I don't really want these, but Amazon recommended them for me. I've certainly never ordered canned fish online before, so who knows what they're thinking - but the point is that if I want to find out, I could have them Monday! For free!

I’m used to that whole free shipping thing taking weeks. Crockett’s birthday isn’t until next month and I ordered his present three days ago, just so I’d be sure it would arrive on time. Now?

I want it?

Boom, I got it.

P.S. Yes, I understand that I still have to pay for the items themselves. Yes, that does mean I won’t actually be ordering any of them. However, it’s nice to know I COULD. ON SHORT NOTICE. AND GET THEM IN TIME. Yay.

P.P.S. Does anyone know what other cool stuff I can get with my .edu email address? I know Apple gives 10% off… what else?

17 computers a day

Wednesday, September 22nd, 2010

I’m going to need you guys to not laugh, ok?

I think I might have picked my current major of Computer Science because of Hackers. Sure, that sounds like the kind of life decision one might not want to leave to some mid-90s movie. But if one were going to do such a goofy thing, one could do worse than Hackers.

First and most pimportantly, the technology was so fascinatingly fabulous that it makes anything I can currently make a computer do look like a monkey with a stick did it.

No computer lab I've ever seen has looked anything like this.

Nonsensical text rarely floats around my head while I program.

Sure, it’s unrealistic. But it’s so purdy!

Secondly, how cool are hackers themselves?

The hotness!

Really fucking cool, that’s how cool.

Thirdly, there is a sense of humor and insiderness that I simply must be a part of.

The blue poster: Information is Penetration. Tell me that's not an inside joke and I'll tell you that you obviously weren't watching this movie as carefully as I was so you should probably zip your lip before I zip it for you.
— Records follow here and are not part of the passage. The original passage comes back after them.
{"compound": "ZnBe31O32", "space_group": "P-4m2", "method": "r2SCAN meta-GGA", "volumetric mass density [g/cm^3]": 3.19, "formation energy ΔEcp relative to the most competing phases [meV/atom]": 23, "crystal binding energy relative to isolated atoms [eV atom⁻¹]": 6.20}
{"compound": "ZnNiP2O7", "space_group": "P21/c", "method": "r2SCAN+U", "volumetric mass density [g/cm^3]": 4.16, "formation energy ΔEcp relative to the most competing phases [meV/atom]": -3}
{"compound": "Sr2NiH4", "space_group": "Pnma", "method": "r2SCAN meta-GGA", "volumetric mass density [g/cm^3]": 4.23, "formation energy ΔEcp relative to the most competing phases [meV/atom]": 3, "crystal binding energy relative to isolated atoms [eV atom⁻¹]": 3.08}
{"compound": "weissbergite (thallium antimony disulfide)", "space_group": "P-1", "experiment": "density 5.79 g/cm³ (weissbergite)", "method": "r2SCAN meta-GGA", "volumetric mass density [g/cm^3]": 5.79, "formation energy ΔEcp relative to the most competing phases [meV/atom]": -28, "crystal binding energy relative to isolated atoms [eV atom⁻¹]": 3.05}
{"compound": "ScInO", "space_group": "R-3m", "method": "r2SCAN meta-GGA", "volumetric mass density [g/cm^3]": 5.52, "formation energy ΔEcp relative to the most competing phases [meV/atom]": 102, "crystal binding energy relative to isolated atoms [eV atom⁻¹]": 5.31, "DOS at EF [per eV per atom]": 0.44}
{"compound": "Zn2InOF5", "space_group": "Pmn21", "method": "r2SCAN+rVV10", "volumetric mass density [g/cm^3]": 5.42, "formation energy ΔEcp relative to the most competing phases [meV/atom]": 51, "crystal binding energy relative to isolated atoms [eV atom⁻¹]": 3.96}
{"compound": "Ba3Pb4Zr2O7S4", "space_group": "I4/mmm", "method": "r2SCAN meta-GGA", "volumetric mass density [g/cm^3]": 6.78, "crystal binding energy relative to isolated atoms [eV atom⁻¹]": 5.35}
{"compound": "TlSbPo2", "space_group": "P63/mmc", "method": "r2SCAN+rVV10", "volumetric mass density [g/cm^3]": 8.71, "formation energy ΔEcp relative to the most competing phases [meV/atom]": 11, "crystal binding energy relative to isolated atoms [eV atom⁻¹]": 2.63, "DOS at EF [per eV per atom]": 0.00}
{"compound": "BiVO3", "space_group": "P21/c", "method": "r2SCAN+U", "volumetric mass density [g/cm^3]": 8.51}
{"compound": "Sc2ZrN3", "space_group": "I4/mmm", "method": "r2SCAN meta-GGA", "volumetric mass density [g/cm^3]": 5.33, "formation energy ΔEcp relative to the most competing phases [meV/atom]": 4, "crystal binding energy relative to isolated atoms [eV atom⁻¹]": 6.83, "DOS at EF [per eV per atom]": 0.18}
{"compound": "La2Gd2Cu2ZrTiO12", "space_group": "P21", "method": "r2SCAN+U", "volumetric mass density [g/cm^3]": 6.98}
{"compound": "In2Te3Se2", "space_group": "Cm", "method": "r2SCAN+rVV10", "volumetric mass density [g/cm^3]": 5.78, "formation energy ΔEcp relative to the most competing phases [meV/atom]": 35, "crystal binding energy relative to isolated atoms [eV atom⁻¹]": 2.99}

And finally? The nicknames.

Sure, Crash and Burn are taken, but I'm sure I could find something else. Also, does anyone know why the lights in this office building are connected to a computer, making them hackable?

I’m a sucker for a good nickname. Some of my ladies on twitter are currently calling me Cajun Spice (for no good reason that I can see, but that’s not really the point, now is it?), and I’m accepting suggestions for a good hacker nickname.

So, Hackers, thank you. Thank you for shaping my life. And for being unrealistic, funny, and full of hot people.

Hack the Planet, y’all.

you can wake up younger under the knife

Tuesday, September 21st, 2010

Most of the time I write my posts in the morning, before I start the rest of my daily ablutions. (Does anyone else think that word is funny?)

Sometimes, though, I’ll have a half formed idea and write something up and stick it in the drafts folder for an emergency braindead day.

Today, I looked at my drafts. I found a post titled ‘you can wake up younger under the knife’ (why, that’s the very post you’re reading! How crazy!). The post had absolutely no content.

So, last week Emma who thought this was a good and useful idea?

You’re stupid.

Everyone, blame her for the lameness of this post today. Not me. This is totally not my fault.

P.S. I wrote a slightly less waste-of-our time post on The Road. If you’re bored. Or whatever.

diet tonic and dianetics are not the same thing

Monday, September 20th, 2010

I’m about to do something that’s going to sound like I’m fake bitching in order to compliment myself, but that’s not what I’m doing.

You know that thing, right? Like, if I were to say “you guys, it’s just so HARD for me to pay for my own drinks at the bar and as an independent woman I find that insulting”. That would actually be me saying “I’m so hot. No, really. I’m so hot. And it’s really irritating, except not. ” (A stranger has never purchased a drink for me, in case you’re wondering.)

That’s not what I’m doing when I say this, ok?

I really need my girlfriends to stop telling me that all men want to sleep with me.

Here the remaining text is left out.